A recent op-ed on NYT (Tony Schwartz and Christine Porath, “Why You Hate Work”, May 30, 2014) states what many managers, HR people and executives seem impervious to (but anyone with a shitty job already knows):

Employees are vastly more satisfied and productive, it turns out, when four of their core needs are met: physical, through opportunities to regularly renew and recharge at work; emotional, by feeling valued and appreciated for their contributions; mental, when they have the opportunity to focus in an absorbed way on their most important tasks and define when and where they get their work done; and spiritual, by doing more of what they do best and enjoy most, and by feeling connected to a higher purpose at work.

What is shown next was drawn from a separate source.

Simulation summary

HSE run on LaAlTa₂O₈ (space group Cm, monoclinic), neutral V_Al, periodic cell with 48 atoms (remark: doubtful) finished: calculated widest gap in the density of states around E_F = 2.542 eV
TM run on WSTe (space group Cm, monoclinic) finished: calculated widest gap in the density of states around E_F = 0.546 eV, calculated HOMO-LUMO gap = 0.546 eV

…Put simply, the way people feel at work profoundly influences how they perform.

This seems so obvious to me, yet some excel in failing to consider that workers are people. (In a particularly dense example, I’ve had to explain why “feeling valued and appreciated for [one’s] contributions” means not treating workers as interchangeable and
replaceable by firing them willy-nilly.)

…Partly, the challenge for employers is trust. …many employers remain fearful that their employees won’t accomplish their work without constant oversight — a belief that ironically feeds the distrust of their employees, and diminishes their engagement.

The worst example of this is requiring some workers (but not white collar staff) to use a fingerprint scanning time clocks. (Workers were allowed to choose which finger to scan in with. Guess which one it was?)

Of course, many supervisors get it, and are generous and humane. Their employees are happier and more productive for it, and likely so are they.

* “[Preparator] work gives the perspective of an insider without the credibility of one,” Torreya Cummings, as quoted by moi in “Portrait of an Artist: Wily and Engaged,” Art Practical, May 4, 2011.